Item Number 1: The Hardboiled Egg (often roasted)

Best Guesses:

  • “Eggs represent the fertility of the Jewish people. We eat them to remind ourselves to bear children.”
  • “The egg… symbolizes life? Even though I think eggs are gross and sometimes make me want to throw up but honestly doesn’t life want to make you throw up sometimes?”

What it actually represents (all definitions courtesy of the Chabad website):

  • “A hard-boiled egg represents the holiday offering brought in the days of the Holy Temple. The meat of this animal constituted the main part of the Passover meal.”

Item Number 2: The Horseradish

Best Guesses:

  • “This is the one I always pass over (heh!) without anybody realizing.”
  • “Oh, I don’t remember. Yucky.”

What it actually represents:

  • “Bitter herbs (maror) remind us of the bitterness of the slavery of our forefathers in Egypt. Fresh grated horseradish, romaine lettuce, and endive are the most common choices.”

Item Number 3: The Charoset (a sweet, dark-colored paste made of fruits and nuts)

Best Guesses:

  • “Deliciousness… damn son.”
  • “Ahhhh charoset. Yum, yum, and yum again. If Cake Boss was able to make a cake fully out of charoset, I’d drive myself to Jersey (no driver, no nanny) just to pick it up! Charoset represents the sweet side of the Jews — our kindness and generosity as a people.”

What it actually represents:

  • “A mixture of apples, nuts and wine which resembles the mortar and brick made by the Jews when they toiled for Pharaoh.”

Item Number 4: The Shank Bone

Best Guesses:

  • “I literally do not know — is it multi-purpose? Animals as laborers and also as sustenance?”
  • “I’m pretty sure this bone represents the Jews as warriors. We chew directly into it, proving that not even the marrow of bone can destroy our enamel. We fight. We conquer. But first and foremost, we attempt peace.”
  • “Shankbones are there to wave around and say things like AAARGH! and Wailey! Wailey! Wailey!”

What it actually represents:

  • “A piece of roasted meat represents the lamb that was the special Paschal sacrifice on the eve of the exodus from Egypt, and annually, on the afternoon before Passover, in the Holy Temple.”
  • “Since we can’t offer the Paschal sacrifice in the absence of the Holy Temple, we take care to use something that is relatively dissimilar to the actual offering. Accordingly, many communities have the custom to use a roasted chicken neck or the like.”
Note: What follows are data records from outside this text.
Xe (xenon) (space group Fm-3m, #225), at 4.5 GPa by LDA => CBM effective mass 0.44 m_0
GaAlBP3 (space group Cm, #8) by r2SCAN => speed of sound (longitudinal, polycrystalline) 7.953 km s⁻¹, v_t (polycrystal) 4.766 km s⁻¹, Debye temperature from elastic constants 608.5 K
Sr3CaMg4O8 (space group Pm) by PBEsol => CBM effective mass 0.36 m_0
Pb2LaBiO6 (space group C2/m, #12) by r2SCAN => density 8.641 g/cm3, mean distance to the closest neighbouring atom 2.210 Å, a 10.30 Å, b lattice parameter 6.040 Å, lattice parameter c 6.380 Å, angle β between the conventional lattice vectors a and c 123.8 deg
YSc2InN (space group P4/mmm, #123) by PBEsol => K_0 106 GPa
Y4PbPTe2 (space group Imma, #74) by PET-OMAD-S (machine-learned potential) => K_0 71 GPa
Ag2Zn2AlGaSe6 (space group P1, #1), uniaxial strain ∥ [010]: -3% by HSE06 => a 7.129 Å, b lattice parameter 6.886 Å, lattice parameter c 7.238 Å, density 5.258 g/cm3, mean distance to the closest neighbouring atom 2.432 Å, d_min(Ag–first shell) 2.638 Å
Be2HgZn2Se5 (space group R3m, #160), uniaxial strain ∥ [11-20]: +0.75% by r2SCAN => a 3.918 Å, lattice parameter c 48.92 Å, density 5.671 g/cm3, mean distance to the closest neighbouring atom 2.352 Å, d_min(Hg–first shell) 2.600 Å, maximum distance from Hg to its first-shell neighbors 2.624 Å
ZrRhPdPt (space group Pmmm, #47) by PBEsol => DOS near E_F (about ±0.2 eV) 0.743 states/eV per atom, mean magnitude of the group velocity on the Fermi surface 3.382 10⁵ m/s, VRH shear modulus G 110.3 GPa, aggregate Young's modulus Y (VRH) 285.2 GPa, ν_H 0.293, speed of sound (longitudinal, polycrystalline) 5.315 km s⁻¹
SrCa2Te3 (space group P-3m1) by PBEsol => K_0 39 GPa
Sc3Sb2Te (space group C2/m, #12), C2/m ordering by SCAN+rVV10 (remark: doubtful: it includes the strain energy of another functional's geometry) => formation energy from the elements -1.1 eV per atom
Ba4MnCuSi6 (space group Fmm2, #42) by PBEsol (remark: not the ground state) => speed of sound (longitudinal, polycrystalline) 4.795 km s⁻¹, v_t (polycrystal) 2.873 km s⁻¹, Debye temperature from elastic constants 325.0 K
TiSi (titanium monosilicide) (space group P4/mmm, #123) by PBEsol (remark: doubtful) => mean magnitude of the group velocity on the Fermi surface 4.937 10⁵ m/s
MnTeO3 (manganese tellurite) (space group P21/c, #14) by MS2 (remark: not the ground state) => largest atomic spin magnetic moment 4.489 Bohr magnetons
Zr12Cu3Ni (space group I4/mmm) by PBEsol => atomic volume 19 Å3/atom
LaPdAl (space group P-6m2, #187) by PBEsol+DMFT => max. long-lived d moment (PM state) 0.008 Bohr magnetons, largest instantaneous d-shell moment m_inst 0.712 Bohr magnetons, quasiparticle mass renormalization 1.004
In5AsSb4 (space group R3m, #160), (0001) biaxial strain, ε = +4.5% by PBEsol => DOS near E_F (about ±0.2 eV) 0.092 states/eV per atom, strain energy 34.66 meV/atom, average in-plane stress (tensile positive) 3.447 GPa
AuCu2Al3 (space group P4/mmm, #123) by HSE06 (remark: doubtful: it includes the strain energy of another functional's geometry) => formation energy from the elements -0.2 eV per atom
CaMgMn4O10 (space group Amm2, #38) by r2SCAN+rVV10 (remark: not the ground state) => calculated band gap 0.4 eV
TiAg2Al (space group P4/mmm, #123) by HISS => calculated band gap 0.0 eV
BaIrPb (space group P4/nmm, #129) by HSEsol => DOS near E_F (about ±0.2 eV) 0.496 states/eV per atom
TiCoSi (space group Pnma, #62), uniaxial strain ∥ [100]: -2% by CHGNet 0.3.0 (machine-learned potential) => atomic volume 13 Å3/atom
BiTlF6 (space group Fm-3m, #225), uniaxial strain ∥ [001]: +1.2% by HLE17 => CBM effective mass 0.51 m_0
ZnWO4 (zinc tungstate) (space group Pnc2, #30) by PET-OMAD-S (machine-learned potential) => atomic volume 11 Å3/atom [measured: ZnWO4 (P2/c): volume 11.07 Å³/atom (293 K, diffraction)]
Calculated properties

| crystal | method | N-H bond length in the transition state (breaking bond) [Å] | absolute value of the transition-state imaginary frequency, frozen slab [cm-1] | net Bader charge on the adsorbate in the activated complex [e] | E_ZPE(TS) − E_ZPE(IS) [eV] |
|---|---|---|---|---|---|
| *CH3NH → *CH3N + *H over Ru(0001) | rev-vdW-DF2 | 1.35 | 1011 | -0.43 | -0.16 |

{"compound": "Co2Cu", "space_group": "P2/m, monoclinic", "method": "PET-OMat-S (machine-learned potential)", "bulk modulus [GPa]": 178}
{"compound": "HfSTe", "space_group": "P3m1, trigonal", "system": "free-standing 2D crystal, 2-layer slab", "method": "PBE", "remark": "doubtful", "work function [eV]": 4.9}
{"compound": "BaFe2P2O8", "space_group": "P-1, triclinic", "system": "(100) facet, slab thickness = 8.1 Å", "method": "r²SCAN", "net magnetic moment [μB/atom]": 0.6}
{"compound": "InGaSSe", "system": "free-standing 2D crystal", "method": "BLYP", "remark": "doubtful", "electron affinity [eV]": 4.5}
{"compound": "CoPtNiAl3", "space_group": "C2/m, monoclinic", "system": "Pt-site Ir, 1 out of 4", "method": "PET-OMat-S (machine-learned potential)", "substitution energy [eV]": 0.1}
{"compound": "thallium pyrovanadate (Tl4V2O7)", "space_group": "P-3m1, trigonal", "system": "(10-10) facet, slab thickness = 15.8 Å", "method": "PBE", "surface energy [J/m2]": 0.2}
{"compound": "Tl2Ti2AsPSe10", "space_group": "Cm, monoclinic", "system": "free-standing 2D crystal, 2-layer slab", "method": "rev-vdW-DF2", "cleavage energy [J/m2]": 0.3}
{"compound": "TaNbW12", "space_group": "Cmmm, orthorhombic", "method": "GFN1-xTB (tight binding)", "shear modulus (Hill average) [GPa]": 136.6, "Young's modulus (Hill average) [GPa]": 353.6, "highest zone-centre vibration of the computed cell [cm⁻¹]": 287.8, "energy of mixing from NbW6 and TaW6 in the Fmmm structure [meV/atom]": -44.70, "Poisson's ratio (Hill average)": 0.294, "longitudinal speed of sound in a polycrystal [km/s]": 5.189}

Computed values

At the GGA-PBEsol level, zinc-blende AlAs (space group F-43m) shows a volume of 22.8 Å³/atom. When it is measured, the volume is 22.67 Å³/atom (diffraction).
According to HSE, NbV2 (space group Fd-3m) has a volume of 14.8 Å³/atom.
According to PET-OMAD-S (machine-learned potential), HNSr (space group I4mm) (remark: without LO-TO splitting) has a highest zone-center phonon frequency of 3227 cm-1.
According to GGA-PBEsol, GaO (space group Imm2) has a mean electronic relative permittivity of 4.571 and a long-wavelength refractive index (mean over directions) of 2.138.
According to GGA-PBEsol, AgSr2Br5 (space group C2/c) has an elastic Debye temperature of 161.2 K.
At the PET-OMat-S (machine-learned potential) level, CaSeTeY (space group R3m) shows a formation energy of -1.67 eV/atom.
According to PET-OMat-S (machine-learned potential), Bi2K2PbSn (space group P3m1) has a formation energy of -0.24 eV/atom.
According to SCAN+rVV10, BrCs (space group P63/mmc) (started as wurtzite) has a volume of 58.8 Å³/atom.
At the HSE level, AuCa2CuP2 (space group P-6m2) (+1% biaxial strain in the (10-10) plane, other dimensions held) shows a lowest optical phonon at the zone centre (negative if imaginary) of 73.69 cm⁻¹.
At the HSE12s level, N3Sc2Zr (space group Immm) shows a volume of 11.4 Å³/atom.
According to PET-OMat-S (machine-learned potential), Al2BGaSb4 (space group R3m) has a shear modulus (Hill average) of 30.05 GPa, a Young's modulus (Hill average) of 75.94 GPa, an elastic constant C11 of 93.21 GPa, an elastic constant C12 of 32.90 GPa, an elastic constant C13 of 29.33 GPa and an elastic constant C33 of 113.4 GPa.
At the GGA-PBEsol level, AgGe2InO6 (space group R3) shows an elastic constant C33 of 237.9 GPa, an elastic constant C44 of 67.00 GPa, a Poisson's ratio (Hill average) of 0.293, a longitudinal speed of sound in a polycrystal of 6.118 km/s, a transverse speed of sound in a polycrystal of 3.308 km/s and an elastic Debye temperature of 500.8 K.
According to GGA-PBEsol, YZr3 (space group P63/mmc) has a resistivity from phonons at 300 K (in the basal plane) of 44.45 μΩ cm, a resistivity from phonons at 300 K (along c) of 59.01 μΩ cm, an electron-phonon coupling constant λ of 0.453 and an electrons' mean free path at 300 K of 5.201 nm.
At the GGA-PBEsol level, GeSi (space group Fmmm) shows a volume of 22.5 Å³/atom.
According to WC, ZnTl2SiP4 (space group I-42m) has an elastic Debye temperature of 286.2 K.
At the PET-OMat-S (machine-learned potential) level, stannite Cu2HgSiTe4 shows a formation energy of -0.12 eV/atom.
DFT results

crystal & symmetry & method & average volume per atom [Å3/atom] \\
\hline
Cu$_{8}$Ge & I4/mmm, no. 139 & GGA-PBEsol & 11.7 \\
W31Sn & Fm-3m & r²SCAN & 16.0 \\
Ho$_{2}$MgGe$_{2}$ & P4/mbm, no. 127 & r²SCAN & 21.9 \\
W24Mo7Si & Fm-3m & r²SCAN & 15.7 \\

Calculated properties

## KMoO(P2O7) (P2_1/c)
r2SCAN+U shifted to the HSE06 gap results
refractive index at long wavelengths: 1.73
electronic permittivity: 2.99
refractive index at 589 nm: 1.76
birefringence at long wavelengths: 0.102
birefringence at 589 nm: 0.113
Abbe number: 29

## ordered Hf0.25Zr0.75 (Pmm2)
DFT (r2SCAN) results
interband ε2 (0.5 eV): 31
interband ε2 (0.75 eV): 53
interband ε2 (1 eV): 42
interband ε2 (1.25 eV): 36
interband ε2 (1.5 eV): 35
interband ε2 (2 eV): 29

Calculated properties

VNbO4 [Cmmm], -0.5% biaxial strain in the (001) plane
functional: GGA-PBEsol
longest distance from Nb to its first shell of neighbours: 1.998 Å
strain normal to the (001) plane: 0.444 %

TiNbO4 [Cmmm]
functional: GGA-PBEsol
longest distance from Nb to its first shell of neighbours: 2.030 Å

Item Number 5: The Bitter Herbs/Lettuce

Best guesses:

  • “In my opinion, all the bitter stuff has to do with what I’ve been eating this year or thinking of eating now that half my musical icons are dead.”

What it actually represents:

  • “The lettuce symbolizes the bitter enslavement of our fathers in Egypt. The leaves of romaine lettuce are not bitter, but the stem, when left to grow in the ground, turns hard and bitter.”

Item Number 6: The Parsley/Boiled Potato (dipped in salt-water)

Best guesses:

  • “I don’t know officially, but what I know off the record is that it is some bomb a** s***. Damn I love it.”
  • “Nature’s special breath freshener.”

What it actually represents:

  • “A non-bitter root vegetable alludes to the backbreaking work of the Jews as slaves. The Hebrew letters of the word karpas can be arranged to spell ‘perech samech.'”
  • “Perech means backbreaking work, and samech is numerically equivalent to 60, referring to 60 myriads, equaling 600,000, which was the number of Jewish males over 20 years of age who were enslaved in Egypt.”

So there you have it, folks. Just remember: While each of the items alludes to its own traditional symbolic reference, that shouldn’t prevent you from forming your own meaningful connections for yourself and the people around you.

Ultimately, Passover holds a special place at the center of Jewish tradition. It is a celebration of liberation, after all, as well as an excuse to race around and try to get to the afikomen first, of course. (That’s a broken-off piece of Seder matzo which diners search for like a game of hide-and-seek at the end of the night.)